IanPolaris wrote...
Vandicus wrote...
The "Maker" archetype is common, as I already mentioned. I believe you said you were familiar with D&D fantasy settings. Try searching "Ao" for Forgotten Realms or "High God" for Dragonlance. Unknowable deities often exist alongside the known ones. Typically they are far more powerful(if their existence is ever confirmed to the viewer, though denizens of the world rarely ever get to know).
Sorry but no. AO had a special category in Forgotten Realms. Overdiety and AO worked to remove all trace of his worship. In forgotten realms the authors imposed very strict and well defined rules as to what was a god, what wasn't, and why.

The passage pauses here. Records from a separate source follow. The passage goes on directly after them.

Task: estimate the DFT (r2SCAN) result for a neutral C interstitial in W2C (P-31m) (27-atom cell, C-rich).
Answer: formation energy E_f 1.4 eV

Task: estimate the DFT (PBEsol) result for a neutral aluminum-on-magnesium antisite defect in spinel Al2MgS4 (pure-element reservoirs, 28-atom supercell).
Answer: formation energy E_f 1.8 eV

{"formula": "AgNiSe2", "sg": "R-3m", "xc": "r2SCAN + spin-orbit coupling", "orbital moments (spins along c, Ni) [μB]": 0.049, "orbital moments (spins along a, Ni) [μB]": 0.054}
{"formula": "MnP2S6", "sg": "#146", "xc": "r2SCAN+rVV10", "electron density of states mass [m_e]": 4.8, "effective density of conduction states at 300 K [per cm³]": 2.6e+20, "distance to the next conduction band of its spin [eV]": 0.18, "distance to the conduction bottom of the other spin [eV]": 0.70, "hole mass [m_e]": 1.7, "hole density of states mass [m_e]": 4.7}
{"formula": "famatinite-type Cu3SbSe4", "xc": "DFT (r2SCAN)", "mean interband ε2 from 800 to 2500 nm": 13}
{"formula": "Zr2CSe", "sg": "#160", "xc": "DFT (r2SCAN)", "electrons per atom (filled shells, Zr 4d)": 2.9, "band centre from the Fermi level (filled shells, Zr 4d) [eV]": -3.55, "electrons per atom (filled shells, C 2p)": 3.3, "band centre from the Fermi level (filled shells, C 2p) [eV]": -3.64, "electrons per atom (filled shells, Se 4p)": 4.6, "band centre from the Fermi level (filled shells, Se 4p) [eV]": -4.86}
{"formula": "Y3Bi2Te", "sg": "Immm", "xc": "r2SCAN+rVV10", "band centre from the Fermi level (filled shells, Te 5s) [eV]": -12.77, "electrons per atom (filled shells, Te 5p)": 4.6, "band centre from the Fermi level (filled shells, Te 5p) [eV]": -4.47}
{"formula": "TiSn2Se6", "sg": "#12", "xc": "hybrid DFT (HSE06)", "calculated least direct gap [eV]": 1.10, "calculated band gap with spin-orbit coupling [eV]": 0.53, "calculated least direct gap with spin-orbit coupling [eV]": 0.97}
{"formula": "Li8Fe4O11", "sg": "P1", "xc": "r2SCAN+U", "mean Bader basin volume (Li) [Å³]": 3.0, "mean Bader basin volume (Fe) [Å³]": 8.1, "mean Bader basin volume (O) [Å³]": 14.1}
{"formula": "TiMn6Si6", "sg": "#191", "xc": "DFT (r2SCAN)", "bulk modulus [GPa]": 172}
{"formula": "Rb2KAsF6", "sg": "#225", "xc": "DFT (r2SCAN)", "energy above hull [meV/atom]": 76, "cohesive energy [eV/atom]": 3.71, "density [g/cm³]": 3.54}
{"formula": "MnAuF6", "sg": "#15", "xc": "r2SCAN+U shifted to the HSE06 gap", "refractive index at 589 nm (along b)": 1.85, "refractive index at 589 nm (at 46° from a)": 1.96, "refractive index at 589 nm (at 42° from c)": 2.67}
{"formula": "RbYBe2Cl8", "sg": "#148", "xc": "hybrid DFT (HSE06)", "calculated least direct gap [eV]": 5.33, "calculated band gap with spin-orbit coupling [eV]": 5.27}
{"formula": "ScMnFeB2", "sg": "I-4m2", "xc": "DFT (r2SCAN)", "elastic constant (C11) [GPa]": 268, "elastic constant (C12) [GPa]": 197, "elastic constant (C13) [GPa]": 92.7, "elastic constant (C33) [GPa]": 389, "elastic constant (C44) [GPa]": 146, "elastic constant (C66) [GPa]": 199}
formula & symmetry & measured & method & result \\
\hline
B4Os4SrTh & F222 & - & r2SCAN meta-GGA & density 12.25 g/cm^3; energy above the lowest-energy combination of other phases 18 meV per atom; E_coh 6.88 eV per atom; DOS at E_F 0.33 per eV per atom \\
AgAlIn2Te4 & P3m1 & - & r2SCAN meta-GGA & density 5.35 g/cm^3; energy above the lowest-energy combination of other phases 92 meV per atom; E_coh 2.91 eV per atom; DOS at E_F 0.02 per eV per atom \\
In4PH4I5 & P2 & - & r²SCAN+rVV10 & density 4.77 g/cm^3; energy above the lowest-energy combination of other phases 67 meV per atom \\
B4Ta3 & Immm & density = 13.69 g/cm³ (D7b, X-ray density) & r2SCAN meta-GGA & density 13.50 g/cm^3; energy above the lowest-energy combination of other phases 0 meV per atom; E_coh 7.73 eV per atom; DOS at E_F 0.24 per eV per atom \\
AgRhS2 & P3m1 & - & r²SCAN+rVV10 & density 6.39 g/cm^3; energy above the lowest-energy combination of other phases 48 meV per atom; E_coh 4.19 eV per atom \\
Be2N4Ta3 & P6_3/mmc & - & r2SCAN meta-GGA & density 12.20 g/cm^3; energy above the lowest-energy combination of other phases 237 meV per atom; E_coh 6.63 eV per atom; DOS at E_F 0.31 per eV per atom \\
Cs2TlCuSnTe4 & P212121 & - & r2SCAN meta-GGA & density 5.52 g/cm^3; energy above the lowest-energy combination of other phases 27 meV per atom; E_coh 2.83 eV per atom \\
GeO4Te & P2_1/m & - & r²SCAN+rVV10 & density 5.15 g/cm^3; energy above the lowest-energy combination of other phases 91 meV per atom; E_coh 4.41 eV per atom \\
rhombohedral bismuth iron oxide & R3c & density = 8.38 g/cm³ (bulk) & r²SCAN+U & density 8.29 g/cm^3; energy above the lowest-energy combination of other phases 4 meV per atom \\
B2O12W3 & P-3 & - & r2SCAN meta-GGA & density 5.87 g/cm^3; energy above the lowest-energy combination of other phases 75 meV per atom; E_coh 6.45 eV per atom \\
B6ReW2 & Cmcm & - & r2SCAN meta-GGA & density 12.20 g/cm^3; energy above the lowest-energy combination of other phases 4 meV per atom; E_coh 7.13 eV per atom; DOS at E_F 0.25 per eV per atom \\
Al6PdPt2 & P-3m1 & - & GGA-PBEsol & density 7.12 g/cm^3; DOS at E_F 0.39 per eV per atom \\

Thedas does no such thing...so you can't claim a nebulous 'common standard'. That means we revert back to normal language and in normal language with normal meaning, 'divinity' is a property given by the followers of a being (real or fictional). Nothing more. It's entirely a point of view.
-Polaris
Ao does not attempt to wipe out his own name. It occurs as a matter of course. Ministers of Ao do exist. I'm not sure where you get the impression that the High God is also doing that, because he was never known to the denizens of Dragonlance. The "Maker" is an unknowable deity who is the absentee father figure of Thedas. Ao is the unknowable deity and absentee father figure of the Forgotten Realms cosmology. The only key difference is that one religion flourished while the other did not.
Also your particular choice of the definition of what a deity is or isn't is your particular choice. You choose the third definition on the list, DG may have been operating by the first definition on the list when he made his statement. That doesn't make his statement wrong.